Case ID: cl-ct_2/html/0146-01.html
Source: Caselaw Access Project
Author: {"author": "GIBSON, Judge:", "license": "Public Domain", "url": "https://static.case.law/"}
Date Created: 2024-08-24T03:29:51.129683

SPACE AGE ENGINEERING, INC. v. The UNITED STATES.
    No. 10-83C.
    United States Claims Court.
    March 25, 1983.
    As Amended March 29, 1983.
    
      David R. Flyer, Burbank, Cal., for plaintiff.
    Eilleen Fennessy, Washington, D.C., with whom was Asst. Atty. Gen.
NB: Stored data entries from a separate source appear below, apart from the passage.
Simulation summary

At the optB88-vdW//rev-vdW-DF2 level, CH2C(CH)OH on the (0001) surface of ruthenium (remark: the same calculation in rev-vdW-DF2 missed its lab check) shows a formation energy referenced to gas-phase CH4, H2O and H2 of 2.57 eV.

At the rev-vdW-DF2 level, CHCHCHCHCHCH2CHC adsorbed on Al-terminated θ-CuAl2(001) (remark: this method missed its lab check) shows a formation energy ΔEf with respect to gaseous CH4 and H2 of 8.14 eV.

According to r2SCAN+rVV10//rev-vdW-DF2, CH2CH2OH on the (110) surface of molybdenum (remark: the same calculation in rev-vdW-DF2 missed its lab check) has a formation energy referenced to gas-phase CH4, H2O and H2 of 0.91 eV.

According to PBEsol on r2SCAN geometries, V_Ta in a-Cu50Ta50 (mean of the per-site values) (remark: not checked against measurements; a learned potential made the glass; only 2 sites gave a value; sites were chosen for an easy hop of the host's atom) has a formation energy referenced to bulk Ta of 2.30 eV.

At the RPBE//rev-vdW-DF2 level, SiClOH adsorbed on Si-terminated hexagonal MoSi2(10-11) (remark: the same calculation in rev-vdW-DF2 missed its lab check) shows a formation energy (gas-phase reference states: H2O, SiH4, HCl, H2) of -1.69 eV.

According to optB88-vdW//rev-vdW-DF2, adsorbed H atom on CH3-precovered Rh(111), CH3 precoverage 6.0 × 10¹⁴ cm⁻² (supercell area of 1.01 nm²) (remark: the same calculation in rev-vdW-DF2 missed its lab check on clean surfaces; the search may have missed a lower arrangement of the layer) has a formation energy relative to H2(g) of -0.52 eV and an adsorption energy difference from the bare surface (positive if weaker) of -0.06 eV.

According to rev-vdW-DF2, CHCCHCHC adsorbed on N-terminated ε-TaN(10-11) (remark: this method missed its lab check) has a formation energy ΔEf with respect to gaseous CH4 and H2 of 4.80 eV.

According to HSE06 (relaxed in HSE06), the N_O defect in amorphous InGaZnO4 with a low mass density of 5.53 g cm⁻³ (oxygen position formerly bound to zinc (1.98 Å) and indium (2.15, 2.40, 2.40 Å), electron chemical potential at the CBM, atomic references ½N2 and ½O2) (remark: a learned potential made the glass; not checked against measurements, and a related check on crystals missed; one site in one model) has an E^f (q = +1) of 4.68 eV, an E^f (q = 0) of 4.60 eV and an E^f (q = -1) of 3.90 eV.

According to HISS, an O vacancy near the interface of amorphous HfO2 on single-layer MoS2 (2-coordinate site (bonded to Hf) in a-HfO2, 1.1 Å away from interface 1, electron chemical potential at the single-layer MoS2 VBM, O2 molecules as reservoir) (remark: one site in one model; the defect moves or rebonds away from this site; a lower structure may be missing; not checked against measurements) has a defect formation energy E_f for q = +2 of -1.16 eV.

According to RPBE//rev-vdW-DF2, Mo((CH3)3CN)(N(CH3)2) adsorbed on Mo/N-terminated β-Mo2N(001) (remark: the same calculation in rev-vdW-DF2 missed its lab check; the program warned about an electronic state) has a formation energy (reference phases: Mo(s), CH4(g), NH3(g), H2(g)) of 5.88 eV.

According to r2SCAN+rVV10//rev-vdW-DF2, Ni(CH3NC(CH3)NCH2)(Me-amd) adsorbed on Ni-terminated δ-Ni2Si(100) (axes b < a < c) (Me-amd: N,N'-dimethylacetamidinate) (remark: the same calculation in rev-vdW-DF2 missed its lab check) has a formation energy (reference phases: Ni(s), CH4(g), NH3(g), H2(g)) of 7.40 eV.

According to RPBE//rev-vdW-DF2, Al(CH3CH(CH3)O)(CH3)(ads) on gamma-TiAl(110) (Al-terminated) (remark: the same calculation in rev-vdW-DF2 missed its lab check) has a formation energy (reference phases: Al(s), CH4(g), H2O(g), H2(g)) of 1.59 eV.

According to HSE06 (relaxed in HSE06), a molecule of N2 occupying an interstice in an amorphous oxide of Ga and Zn in the atomic ratio 2:1 (relative to N2 gas with EF at the conduction band minimum, for a void-adjacent site whose q = 0 configuration is molecular N2 with neither N metal-bound) (remark: a learned potential made the glass; not checked against measurements; without dispersion; one site in one model) has an E^f (q = 0) of 0.33 eV.

At the r2SCAN+rVV10//rev-vdW-DF2 level, adsorbed C atom on CH-precovered Ir(111), CH precoverage 3.9 × 10¹⁴ cm⁻² (supercell area of 1.03 nm²) (remark: the same calculation in rev-vdW-DF2 missed its lab check on clean surfaces) shows a formation energy ΔEf with respect to gaseous CH4 and H2 of 1.77 eV and an adsorption energy difference from the bare surface (positive if weaker) of 0.36 eV.

According to HISS, V_O defect in amorphous In-Ga-Zn oxide, In/Ga/Zn = 10/1/1 (site average, EF at the conduction-band edge, referenced to ½O2) (remark: a learned potential made the glass; not checked against measurements) has an E^f (q = +2) of 3.18 eV.

According to r2SCAN meta-GGA, the O-site N dopant in amorphous InGaZnO (In/Ga/Zn = 5/1/3) (site bonds in the undoped host: Ga–O 1.79 Å, Zn–O 1.88 Å, In–O 2.10 Å, EF = E_VBM + Eg, atomic references ½N2 and ½O2) (remark: a learned potential made the glass; not checked against measurements, and a related check on crystals missed; one site in one model) has an E^f (q = +1) of 4.72 eV and an E^f (q = -1) of 5.07 eV.

According to HISS, O at an interstitial site in amorphous In-Ga oxide (In:Ga = 3:1 at. ratio) (at a site where it rests at charge 0 as a peroxide ion, with O bonded to In at 2.13 Å, In at 2.32 Å, In at 2.38 Å, and O bonded to In at 2.14 Å, In at 2.15 Å, Fermi level at the conduction band minimum, against ½O2) (remark: a learned potential made the glass; not checked against measurements, and a related check on crystals missed; one site in one model; includes a lasting rearrangement of the glass) has an E^f (q = -2) of -1.67 eV.

At the RPBE//rev-vdW-DF2 level, CH3C(O)NC on the (111) surface of copper (remark: the same calculation in rev-vdW-DF2 missed its lab check) shows a formation energy (gas-phase reference states: CH4, NH3, H2O, H2) of 6.09 eV.

At the HISS level, the O-site N dopant in amorphous InGaZnO (In/Ga/Zn = 1/3/2) (for EF at the conduction band minimum and ½N2 and ½O2 reservoirs, at the oxygen site formerly bound to gallium at 1.87, 1.87 and 1.88 Å) (remark: a learned potential made the glass; not checked against measurements, and a related check on crystals missed; one site in one model) shows an E^f (q = +1) of 6.99 eV and an E^f (q = -1) of 3.24 eV.

According to HISS, a near-interface Si vacancy at SiO2 on Si(001) (model 3) (site coordinated to 4 Si in the Si layer, 2.0 Å from interface 2, Fermi level at the top of the Si valence band, with respect to elemental Si) (remark: one site in one model; the defect moves or rebonds away from this site; includes a wider rearrangement of the stack; not converged with the cell's size; not checked against measurements) has a defect formation energy E_f for q = 0 of 2.60 eV and a defect formation energy E_f for q = -1 of 4.40 eV.

According to HSE06 (relaxed in HSE06), interstitial F in amorphous In-Zn oxide (In:Zn = 1:5) (at a site where it rests at charge -1 as a fluoride ion, with F bonded to In at 2.13 Å, In at 2.38 Å, Fermi level at the conduction band minimum, against ½F2) (remark: a learned potential made the glass; not checked against measurements; one site in one model) has an E^f (q = -1) of -3.28 eV.

According to HSE06 (relaxed in HSE06), interstitial O in a non-crystalline In-Ga-Zn mixed oxide (In:Ga:Zn = 4:1:1 by moles of metal) (site whose q = 0 relaxed structure is a peroxide, cation distances 2.01 Å (Zn), 2.21 Å (In) and 2.65 Å (In) for one O, 2.20 and 2.26 Å (both In) for the other, n-type limit with EF at the CBM, ½O2 reservoir) (remark: a learned potential made the glass; not checked against measurements, and a related check on crystals missed; one site in one model; includes a lasting rearrangement of the glass) has an E^f (q = 0) of 0.20 eV and an E^f (q = -1) of 0.35 eV.

According to HSE06 hybrid DFT, interstitial F in a non-crystalline In-Ga-Zn mixed oxide (In:Ga:Zn = 1:1:2 by moles of metal) (site where it relaxes to a fluoride ion in the -1 charge state, F coordinated to Ga (1.90 Å) and In (2.22 Å), Fermi level at the CBM, relative to ½F2) (remark: a learned potential made the glass; not checked against measurements; one site in one model; includes a lasting rearrangement of the glass) has an E^f (q = -1) of -2.99 eV.

According to HISS, O interstitial near the amorphous Al2O3/amorphous InGa3Zn2O8 interface (2.9 Å into the amorphous Al2O3 from interface 2, bonded to 4 Al at charge +2, bonded to 3 Al at charge -2, Fermi level at the VBM of amorphous InGa3Zn2O8, against O2 molecules) (remark: one site in one model; the defect moves or rebonds away from this site; not checked against measurements) has a defect formation energy E_f for q = +2 of -1.65 eV.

Glenn L. Archer, Jr., Washington, D.C., for defendant.
   ORDER

GIBSON, Judge:

This case comes before the court on Defendant’s Motion to Transfer this suit to the Armed Services Board of Contract Appeals (ASBCA), pursuant to 41 U.S.C. § 609(d), as amended.

Plaintiff filed its Petition in this court on January 12, last, praying for liquidated damages, plus interest, wrongfully assessed against it on Contract No. DAAG10-80-D-1002 in the aggregate amount of $74,628.88 (which was premised on, inter alia, the failure to comply with the performance standards of the contract and overtime costs incurred for Government employees required to work overtime).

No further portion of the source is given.